The first week of school is always an exciting time. There is a variety of students. That girl is mischievous and seems to attract trouble. The boy in the corner is quiet and always follows his conscience. The kid over there could use a few lessons in hygiene. They are all busy with their new activities. Chief among these are learning locker combinations and trying to remember to keep the receipt from the cashier at Target in case something needs to be returned. Though we all do a lot of review at first, it is my belief that before long we will be learning more than any other sixth graders in the state.

Challenge

Through time's special alchemy, our monsoon is coming to an end, and the afternoon skies are azure. No more lazy days of giving the dog a massage or playing the guitar, it's time to hit the books again.

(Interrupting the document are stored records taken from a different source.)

First-principles data

## orthorhombic Pb5Zr2Ti3O15 in Pmm2, orthorhombic
DFT-PBEsol results
V/N: 13.4 Å^3/atom

## triclinic P2Br4 in P-1, triclinic
G0W0 with spin-orbit coupling results
calculated E_gap: 4.10 eV

## trigonal MnCr2O8 in P-3, trigonal
DFT-HSE06 results
calculated E_gap: 2.82 eV

## Li2NiGe2 in I41/amd
DFT-r2SCAN results
calculated E_gap: 0.00 eV

## TiNbB3 in Cmcm
r2SCAN+DMFT at 600 K with a fixed double counting, paramagnetic results
DMFT-calculated electronic gap of the paramagnet: 0.0 eV
DMFT mass enhancement: 1.09
γ_DMFT per f.u.: 1.7 mJ/(mol K²)
maximum instantaneous local moment along a single axis (DMFT): 1.68 Bohr magnetons
maximum persistent local magnetic moment along one axis in the paramagnetic state (DMFT): 0.05 Bohr magnetons

## tetragonal Ca2CoRu3Ge4 in P-4m2, tetragonal
DFT-r2SCAN results
theoretical density: 6.92 g cm⁻³
ΔE vs. competing phases: 15 meV/atom
crystal binding energy relative to isolated atoms: 4.83 eV/atom
density of states at the Fermi level: 0.57 per eV per atom

## rhombohedral AlF3
derived from diffusion Monte Carlo on cohesion (with LDA's fixed nodes) and from the RPA on formation and cohesion (on r2SCAN's orbitals) results
amount by which the random phase approximation underestimates the cohesive energy: 0.25 eV/atom

## orthorhombic Rb2P2S6 in Immm, orthorhombic
r2SCAN+rVV10 results
heat of formation: -0.82 eV/atom

## monoclinic InTeSe in P21/c, monoclinic
r2SCAN+rVV10 results
heat of formation: -0.39 eV/atom

## orthorhombic Sc2Rh3Au3 in Pmmm, orthorhombic, (101) surface
DFT-r2SCAN results
workfunction: 4.35 eV

## tetragonal ThMgC in P4/nmm, tetragonal
DFT-r2SCAN results
heat of formation: -0.30 eV/atom

## HfMnP in Pnma
DFT-r2SCAN results
heat of formation: -1.04 eV/atom

## monoclinic Ti2NiSi2 in C2/m, monoclinic
DFT-r2SCAN results
heat of formation: -0.81 eV/atom

## α-CdCrO4, (111) surface, no spin
DFT-r2SCAN results
surface formation energy: 0.57 J/m²

## monoclinic Rb2Na2CeO4 in C2/m, monoclinic
DFT-HSE06 results
net magnetization: 0.00 μB per atom

## trigonal Mn2Fe7 in P-3m1, trigonal, (21-33) surface
DFT-r2SCAN results
workfunction: 4.02 eV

They loved the second paragraph. Audible gasps of approval from the classes. Sigh. It's pathetic, I know, but I love an audience.
 
 
betsywrites
02 June 2008 @ 09:28 pm
Today was the first day of Summer vacation. I think I did everything that I want to establish as habit. Well, almost everything. There are a few important exceptions like conditioning. However, the kitchen is cleaner, a load of laundry is one step closer to being done, there are fewer cat hairs on the floors, less Bermuda grass in the yard, more flowers in the ground, bird feed in the bird feeder, homemade nectar in the hummingbird feeder, the family is fed, the latest book read, and 500 additional words written on new short story. I meant to get started at 9:30 but it ended up being more like 2:30, but words were written, and I have time for more tonight.
I feel good about getting down to writing this summer. I feel like a window opened in my brain sometime in the past three weeks, like last summer has finally been processed (I am a slow processor) and I have clear and useful lessons from each of the instructors. It's like they were eight, (eight?) fairies granting gifts in my infancy, and now I have come of age and can claim them, ready to take all the gifts and put them together into my own writing style. Maybe by style, I mean method since it's not so much about which words to use as how to get plot to move and characters to develop and put real emotional jeopardy on the page. Okay, I think I need some serious work on the emotional jeopardy, hell, on all of it, but I have a direction, a clear path in front of me. Writing doesn't seem like a mysterious excretion. Still mysterious, but something I can, if not control, at least look at objectively and understand. So, I can talk the talk, what's that next part?